Journalist delivers lecture on democratic values at Brown University

Journalist delivers lecture on democratic values at Brown University
Journalist delivers lecture on democratic values at Brown University
Journalist and historian Jelani Cobb, known for his work at The New Yorker, recently delivered a lecture at Brown University on the varied interpretations of democratic values in the United States, specifically free speech.
 
“When we talk about … the values of universities and of higher education, we typically talk about the support of open inquiry, of rigorous intellectual analysis, of dialogue across differing opinions, of the open pursuit of questioning what we believe we know -- and these are foundational to universities,” Cobb said. “But universities are not removed from the values of society.”
 
His lecture, titled “A Note from the Margins: The Unsafe Spaces of Democracy,” was the first in Brown’s “Reaffirming University Values: Campus Dialogue and Discourse” series.
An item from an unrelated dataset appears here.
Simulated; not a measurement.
{"formula": "CaPtGe2", "space_group": "Cmcm", "property": "optical response and colour of a metal", "method": {"name": "r²SCAN", "program": "dft", "known_error": "In our tests on 21 metals, its reflectance near 633 nm missed the measured one by 4 percentage points in the median, but by 19 to 28 in copper, TiN and AuAl₂, and in an earlier test by 38 in VN."}, "notes": ["The spectrum is that of independent particles, without local fields or spin–orbit coupling. The free electrons' damping isn't calculated, but taken as 0.1 eV. The transitions between bands are smeared by 0.1 eV, and their lifetimes, which would smooth peaks and dips, are left out.", "A reflectance is a flat surface's at normal incidence, and the colour is that of its mirror reflection in daylight. They and ε are means over polarisations. The film is free-standing and has that mean ε, and the sunlight is AM1.5G. The sphere is far smaller than the wavelength, and a value for a range is a mean over photon energy. The dip is the lowest clear local minimum from 390 to 750 nm, and its place is only rough.", "The lowest plasmon is taken as the first energy at which ε₁ rises through zero with an ε₂ under 2, or under 5 if that zero is sharp. The strongest peak of energy loss can lie far higher. Over 8 eV ε₁ often grazes zero, so the plasmon can be many eV wide, and another zero could have counted. Its energy hasn't been tested against measurement.", "The remaining notes are on the crystal's structure and ground state.", "A crystal with this formula and space group has been made, but this one began from another, predicted structure, and needn't have the same arrangement of atoms."], "caution": "The crystal's structure or ground state is in some doubt; see the notes after the results.", "structure": {"cell": {"a": 4.386, "b": 17.991, "c": 4.13}, "sites": [["Ca", "4c", 0, 0.1068, 0.25], ["Pt", "4c", 0, 0.3251, 0.25], ["Ge", "4c", 0, 0.4608, 0.25], ["Ge", "4c", 0, 0.7532, 0.25]], "relaxed_in": "r²SCAN", "starting_structure": "a calculated one from the Alexandria database"}, "values": {"unscreened_plasma_energy_of_free_electrons_eV": 4.92, "least_unscreened_plasma_energy_over_polarisations_eV": 3.25, "polarisation_of_plasmon_and_onset": "along c", "lowest_plasmon_eV": 14.16, "interband_onset_eV": null, "reflectance_percent": {"450 nm": 41, "550 nm": 38, "633 nm": 40, "650 nm": 41}, "permittivity_at_633_nm": {"ε1": 0.29, "ε2": 9.1}, "dip_in_reflectance": {"wavelength_nm": 570, "reflectance_percent": 38}, "interband_ε2": {"0.5 eV": 46, "0.75 eV": 29, "1 eV": 22, "1.25 eV": 18, "1.5 eV": 12, "2 eV": 9.0, "3 eV": 13, "5 eV": 6.8}, "colour_CIELAB": {"L*": 69, "a*": 1, "b*": -2, "C*": 2}, "sunlight_absorbed_by_an_opaque_piece_percent": 43, "daylight_through_a_10_nm_film_percent": 40, "width_of_hyperbolic_range_eV": 0.0, "absorption_of_a_small_sphere_in_water_um2_per_um3": {"400 to 700 nm": 19, "700 to 1350 nm": 9.1}, "mean_interband_ε2_from_800_to_2500_nm": 24}, "ground_state": {"method": "r²SCAN", "program": "dft", "energy_above_hull_meV_per_atom": 33, "magnetic_order": "none"}, "notes_on_the_results": {"notes": ["The free electrons' plasma energy is 4.92 eV (5.3 along a, 3.2 along b and 5.8 along c). The plasmon is given for light polarised along c, where the crystal conducts best. That polarisation's ε₁ first rises through zero at 2.00 eV, but with an ε₂ of 8.1 that is too damped to count as a plasmon. The lowest zero that is sharp, or has little loss, is the plasmon at 14.16 eV.", "Up to 8 eV, the mean ε₂ of the transitions between bands has a local peak of 13 at 2.9 eV. For light polarised along c, the ε₂ of the transitions between bands is already over 1 at 0.3 eV, the lowest energy that is looked at, so no onset is given. A clear window, in which it stays under 1 just above the plasmon, is looked for only where the plasmon lies under 5 eV.", "At 633 nm, by axis, ε is 0.96 + 7.4i along a, 0.53 + 12i along b and −0.63 + 8.1i along c. Depending on the polarisation, it reflects 35% along a, 44% along b and 40% along c, a contrast of 10 points by the unrounded values.", "Between 0.5 and 5 eV, a small sphere of it in water absorbs with its most prominent peak at 1.78 eV, where its cross-section for each volume is 22 μm² per μm³ and ε is −1.5 + 5.8i for the polarisation that absorbs most. By 5 eV that cross-section has risen further, to 64. The sphere's plasmon needs ε₁ near −3.5 and a small ε₂.", "From 2.97 eV to 6.96 eV, ε₁ is negative for one polarisation and positive for another, and that is the widest of several such stretches. But to count as hyperbolic it has to be larger in size than ε₂ in both, and no such range is 0.05 eV wide. Within that stretch it comes nearest at 5.76 eV, where ε is 2.4 + 5.8i along a, −2.5 + 6.2i along b and 0.17 + 6.1i along c.", "The remaining notes are on the crystal's structure and ground state.", "The crystal lies 33 meV per atom above another structure of this formula, one from the Materials Project in space group Immm."]}, "run_times": {"this_property": ["r²SCAN single point with independent-particle optics (8 atoms, 360 k-points, 180-point k-mesh for the optics, 125 bands, k·p interpolation between the k-points): 2.3 min on 4 vCPUs (Intel Xeon)."]}}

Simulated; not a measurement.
{"formula": "Ca2CuZn3Al4", "space_group": "P-4m2", "property": "orbital make-up of the electronic states", "method": {"name": "r²SCAN, with Löwdin's projections of the states", "program": "our DFT code", "known_error": "In our tests on 61 crystals, our DFT code and VASP agreed within 0.05 eV on a centre and 1 point on a share nine times in ten, but another choice of orbitals often changes a share by 10 to 60% of itself, and typically moves a centre by 0.1 eV, or by 0.3 for an early metal's d and 0.7 for a metal's p."}, "notes": ["Our DFT code projects the states on free atoms' orbitals, made orthogonal by Löwdin's method, and our own script averages over energy, so counts and shares are approximate.", "A shell's centre is the mean energy of the middle 80% of its filled states, over all its element's atoms, and its marks are the means around their 10% and 90% points. Its count includes its share of the bonds, so a formally empty shell has one too.", "In our tests against measurement (in arXiv:1505.05245 and arXiv:2007.11150), r²SCAN put the d states of Zn and Cd 1.6 to 3.2 eV too high.", "Energies are from the Fermi level, and states are counted down to −12 eV, or −17 for Zn 3d and Al 3p. A shell may have gaps between its marks, so its centre is a mean and needn't be a level. Weight in a distant band can pull a mark far out, and the centre too.", "Densities of states are of both spins, and are converged to about 5%, except beside narrow peaks and in dips. Those at the Fermi level are averaged over about 0.1 eV, so beside a steep edge they take in its tail.", "The rest of the states lies in shells that aren't named, such as most elements' outer s, or in no orbital, as between the atoms. Most metals' empty p shells aren't projected on, so their neighbours' counts and shares take in part of that weight.", "The empty d shell of Ca is projected on for the shares, and not for the counts.", "The d shell of Ca is wide enough to take in part of the neighbours' states, so its weight at the Fermi level can be too high."], "values": {"filled_shells": {"Cu 3d": {"electrons_per_atom": 9.7, "centre_eV": -3.29, "lower_mark_eV": -3.8, "upper_mark_eV": -2.5}, "Zn 3d": {"electrons_per_atom": 9.9, "centre_eV": -7.63, "lower_mark_eV": -7.8, "upper_mark_eV": -7.4}, "Al 3p": {"electrons_per_atom": 3.0, "centre_eV": -2.64, "lower_mark_eV": -6.8, "upper_mark_eV": -0.5}}, "states_at_the_fermi_level_per_eV_per_atom": 0.35, "mean_states_per_eV_per_atom_in_ranges_from_the_fermi_level": {"−1.5 to 0 eV": 0.44, "−0.3 to 0 eV": 0.38, "0 to 0.3 eV": 0.35, "0 to 1.5 eV": 0.28}, "shares_at_the_fermi_level_percent": {"Al 3p": 52, "Ca 3d": 22, "Cu 3d": 3, "Zn 3d": 1, "the rest": 21}, "states_at_the_fermi_level_per_eV_per_atom_of_its_element": {"Ca 3d": 0.39, "Cu 3d": 0.11, "Zn 3d": 0.012, "Al 3p": 0.46}}, "structure": {"cell": {"a": 4.174, "c": 10.834}, "sites": [["Ca", "2g", 0, 0.5, 0.2434], ["Cu", "1a", 0, 0, 0], ["Zn", "1b", 0.5, 0.5, 0], ["Zn", "2g", 0, 0.5, 0.6421], ["Al", "1c", 0.5, 0.5, 0.5], ["Al", "1d", 0, 0, 0.5], ["Al", "2g", 0, 0.5, 0.8749]], "relaxed_in": "r²SCAN", "starting_structure": "a calculated one from the Alexandria database"}, "ground_state": {"method": "r²SCAN", "program": "our DFT code", "energy_above_hull_meV_per_atom": 62, "magnetic_order": "none"}, "notes_on_the_results": {"notes": ["Within 1.5 eV of the Fermi level the density of states, per eV and atom and averaged over about 0.1 eV, is highest (0.49) at −0.70 eV. Within 1.5 eV of the Fermi level it is lowest (0.17) at +1.20 eV."]}, "run_times": {"this_property": ["Our DFT code, r²SCAN single point with density of states, 2 runs (10 atoms, 324 k-points, 1,536-point k-mesh for the density of states): 27 to 32 s each on 16 vCPUs (AMD EPYC).", "Of these, the runs added for the analysis of the shells (methods run: r²SCAN) used 8.5 vCPU-minutes.", "Of these, the runs added for the analysis of the Fermi level (methods run: r²SCAN) used 7.2 vCPU-minutes.", "A calculation may also rest on runs that weren't added for it."]}}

Cobb discussed how freedoms enshrined in the U.S. Constitution are often used to excuse situations that remove other freedoms from marginalized groups -- for example, the right to due process being used to justify slavery, or freedom of religion used to justify discrimination against LGBTQ communities.
 
Cobb urged attendees not to shy away from circumstances that are not entirely democratic, or shield themselves in safe spaces, but to exist within difficult situations to forward the goal of democracy.
 
“This is a difficult charge -- and it’s not fair -- but it is the same challenge that generations prior to us have confronted,” he said.